Dear "The England",
Here in Australia, the summer of cricket needs a bit of refreshing. No I'm not asking you to mail any Hugo Boss products across, I am hoping you can find time in between beating the crap out of the Black Caps to visit. I know of 11 blokes who'd be pleased to see you.
You see, India bring controversy, Sri Lanka bring rain. You bring good sport. Think the Colosseum. Think Romans and Christians and gladiators and lions. Imagine the possibilities!
I propose at least one test match. India couldn't possibly have played five and so we have been denied the full lifeblood of our summer. If you can't find a spare five days (although I'm confident you'll only need to commit to three) between your rounds of golf and visiting Lord of the Rings sights, how about a one dayer?
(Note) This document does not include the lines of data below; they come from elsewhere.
DFT results

- Mo$_3$V$_2$ (space group R$\bar{3}$m): GAM volume 14.8 Å³/atom
- Sr4Zn2SbAsBi2 (space group Cm): PET-OMat-S (machine-learned potential) volume 33.1 Å³/atom
- InFe$_2$Mn (space group Fm$\bar{3}$m): HSE06 magnetic moment 0.42 μB/atom
- CsLiMnTe2 (space group I-4m2), +0.8% biaxial strain in the (001) plane: LAK (remark: not the ground state) largest spin moment on one atom 4.418 μB
- Ti$_2$Hf$_3$Sc (space group Amm2): HSE06 bulk modulus 102 GPa
- Nb2C (space group P-3m1): r2SCAN volume 14.1 Å³/atom
- SnNiRhCd (space group F$\bar{4}$3m): HSE06 formation energy -0.30 eV/atom
- Pd$_2$CdCa$_2$ (space group C2/m): HSE06 calculated band gap 0.00 eV
- AgW (space group P4/nmm): LDA calculated band gap 0.00 eV
- Zn$_2$MgS$_3$ (space group I$\bar{4}$m2), sheared by +2.25% between the [001] and [110] axes: r2SCAN energy relative to the unstrained cell 1.311 meV/atom, shear stress 0.908 GPa
- ZnCa$_3$O$_4$ (space group Cmmm), uniaxially strained by -2.4% along [001]: DD-RSH-CAM calculated smallest direct gap 6.186 eV
- Ga$_2$Al$_3$InN$_6$ (space group Cm), (001) plane strained biaxially by +1.5%: PBEsol lowest optical phonon at the zone centre (negative if imaginary) 138.5 cm⁻¹, mean electronic relative permittivity 5.548, long-wavelength refractive index (mean over directions) 2.355
- Ru$_3$TiC$_2$N$_2$ (space group I4/mmm): PBEsol formation energy 0.20 eV/atom
- La4O2TeS3 (space group Cm): r2SCAN hole mass (harmonic mean over directions) 0.592 m_e, highest zone-centre vibration of the computed cell 448.2 cm⁻¹, energy of mixing from La2OS2 and La2OTe2 in the Ibam structure 43.76 meV/atom
- Mo$_2$Ta$_2$CN (space group P$\bar{3}$m1): HSE06 lowest optical phonon at the zone centre (negative if imaginary) 61.92 cm⁻¹
- SnCdPb$_2$Te$_4$ (space group R$\bar{3}$m): r2SCAN density 7.400 g/cm³, mean distance to the nearest neighbour 3.159 Å, lattice constant a 4.511 Å, lattice constant c 44.16 Å, mean distance from the Te site to its 6 nearest neighbours 3.190 Å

DFT results

TiSiN2O [Cc, No. 9], -1.2% (010) biaxial strain by DFT (r2SCAN) => energy difference ΔE with respect to the unstrained lattice 2.515 meV atom⁻¹, average in-plane normal stress (+ tensile, − compressive) -2.099 GPa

First-principles data

formula & space group & system & method & remark & result & expt. \\
\hline
In$_2$B$_2$PSb$_3$ & #160 & - & DFT (LDA) & - & average volume per atom 23 Å³ per atom & - \\
AgTaCl$_6$ & #148 & 1 GPa & DFT-HSE06 & without LO-TO splitting & top zone-centre optical mode 386 cm^-1 & - \\
NaCl-type MgSe & - & +1.8% shear, axes [110] and [001] & GW (G0W0@PBE) & - & calculated minimum direct energy gap 3.764 eV & unstrained MgSe (zincblende, F-43m): band gap 4.0 eV \\
SnPbSeTe & #186 & using the SnCdSeTe cell parameters & DFT-HSE06 & - & calculated E$_{gap}$ 0.0 eV & - \\
TiSn$_2$Se$_6$ & #162 & - & HSE06+D3(BJ) & - & VRH shear modulus G 23.82 GPa; modulus of elasticity (Hill average) 59.77 GPa; stiffness matrix element C11 114.7 GPa; stiffness matrix element C12 36.49 GPa; stiffness matrix element C13 17.95 GPa; stiffness matrix element C33 42.10 GPa & - \\
In3Ga3P5As & P3m1 & - & DFT-r2SCAN & - & hole conductivity effective mass (directional harmonic mean) 0.223 mₑ & - \\
ordered PtAl$_{0.75}$Ga$_{0.25}$ & #229 & - & DFT (LDA) & doubtful: it includes the strain energy of another functional's geometry & formation energy from the elements -0.8 eV/atom & - \\
Sc$_2$Cu$_3$Zn & #164 & - & DFT-HSE06 & - & D(E) averaged from about 0.2 eV below to about 0.2 eV above E$_F$ 0.519 states/eV per atom & - \\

Computed values

Compound; Space group; Case; Method; Result
Hg3Be2S5; R3m, #160; -3% [0001] uniaxial strain; r2SCAN; "cell length a 3.884 Å; cell length c 48.05 Å; density 6.191 g cm⁻³; ⟨dNN⟩ 2.267 Å; shortest bond length from Be to its first coordination sphere 2.017 Å; d_max from Be to its first coordination shell 2.318 Å"
orthorhombic AgCNS; -; -; LAK; "strong optical absorption onset E_onset at 10 μm⁻¹ 3.973 eV; spectral reflectance at 589 nm 12.82 %; index of refraction n for 589 nm light 2.116; extinction coefficient at 589 nm 0.000; index of refraction n for 193 nm light 1.691; extinction coefficient at 193 nm 0.944"
NaAg2VS3Se; Cm; -; PBEsol; elastic-constant Debye temperature TD 142.0 K
Cr2MoMnO8; Cm, #8; -; r2SCAN; formation energy -2.1 eV per atom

DFT results

At the r2SCAN+rVV10 level, Zn substituting for Hg (next to 3 S and 1 Te) in Hg3S2Te [P3m1] (1 in 12) shows a calculated HOMO-LUMO energy gap ΔE_HL of 0.000 eV.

First-principles data

## F–Si–Si(O)–CH3 dimer (strain ε = +1%)
Quantum ESPRESSO (PBE, equivalent core) results
O 1s chemical shift: -1.36 eV
Si 2p XPS shift of the left-hand atom: 0.91 eV
right-atom Si 2p BE shift: 0.60 eV

## half-Heusler TiNiSn (space group F-43m)
r²SCAN results
magnetic moment per atom: 0.00 μB per atom

## monoclinic YCoO3 (space group P21/m), element: O, temperature: 1200, vacancies: 2
PET-MAD corrected by r2SCAN+U, by classical dynamics results
remark: perhaps an upper limit
base-10 logarithm of the oxygen tracer diffusivity D* (or its upper bound) at 1200 K and 2% vacancies on the O sublattice, by MD using a DFT-corrected machine-learning potential: -7.08 cm²/s

## monoclinic NaY2GaSe4 (space group C2/m)
r2SCAN+rVV10 results
volumetric mass density: 4.75 g/cm3
signed distance to the hull of all other phases (positive above): 67 meV per atom
cohesive energy: 4.66 eV atom⁻¹

## rhombohedral Sn4As3 (space group R-3m)
r2SCAN+rVV10 results
formation enthalpy: -0.09 eV atom⁻¹

## rhombohedral BaCu2Ga (space group R-3m), (10-14) surface
r²SCAN results
work function Φ: 2.69 eV

## orthorhombic LuYAl2O6 (space group Pmn21)
LDA results
formation enthalpy: -3.72 eV atom⁻¹

## monoclinic Sr2ZnF6 (space group C2/c)
r²SCAN results
formation enthalpy: -3.63 eV atom⁻¹

## orthorhombic Mg2RhPd (space group Pmma), (001) surface
RPBE results
E_ads(H) from RPBE: -0.14 eV
RPBE Ead(CO): -1.05 eV
H adsorption energy minus CO adsorption energy (RPBE): 0.91 eV

## thenardite-type Cd2SiO4
HSE06 results
calculated smallest direct gap: 3.32 eV

## germanium containing 10^20.17 gallium atoms per cm³ and grown at 900 °C
HSE (25% exact exchange in Si, 33% in Ge) defect energies in mass action results
log₁₀ of the valence-band hole concentration in cm⁻³: 20.17
log10 concentration at the solubility limit (at./cm³): 20.72
supersaturation (μ − μ_sat): -0.412 eV

## Si: silicon with 1 C and 2 Si added, structure 9295be
Our DFT code (PBEsol) results
energy relative to the starting structure: -2.12 eV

Computed values

| formula | space group | method | bulk modulus [GPa] |
|---|---|---|---|
| MnMo3Sb4O4F36 | P1 | r2SCAN+rVV10 | 17 |
| LiIrGe4 | I4/mcm, #140 | r2SCAN+rVV10 | 109 |
| Mg3Pt4Ga | R3, #146 | r²SCAN | 135 |
| Ba6HfO8 | Fm-3m, #225 | r²SCAN | 80 |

At least it would let Gilly have one last chance of smashing sixes everywhere, and don't you want do your bit in giving him the fine send-off he deserves? For the purpose of making it a truly worthwhile exercise, please bring Andrew Flintoff. No one has perfected the gape in quite the manner he has (as demonstrated in December 2006). I'm sure Gilly would love it.
When I can't get home in time to watch Today Tonight, you help me see the funny side of life. Think Fawlty Towers... there's always someone worse off... oh really, I'd like to meet him, I could do with a laugh. Indeed. Sleep well knowing you are that laugh. New Zealand clearly don't get the joke. So come to Australia, where you're fully appreciated.
We can even pass the hat around for a collection to buy you all some soap. And in a similar fashion, you can recycle all that charming convict rhetoric. The prospect of such gaiety is surely irresistible.
Aren't you up for the challenge? Surely your seasonal 'secret weapon' hasn't injured himself yet. In fact your secret weapon is yet to reveal who he is. Perhaps you've been saving him, waiting for an offer like this. Well, bring it on.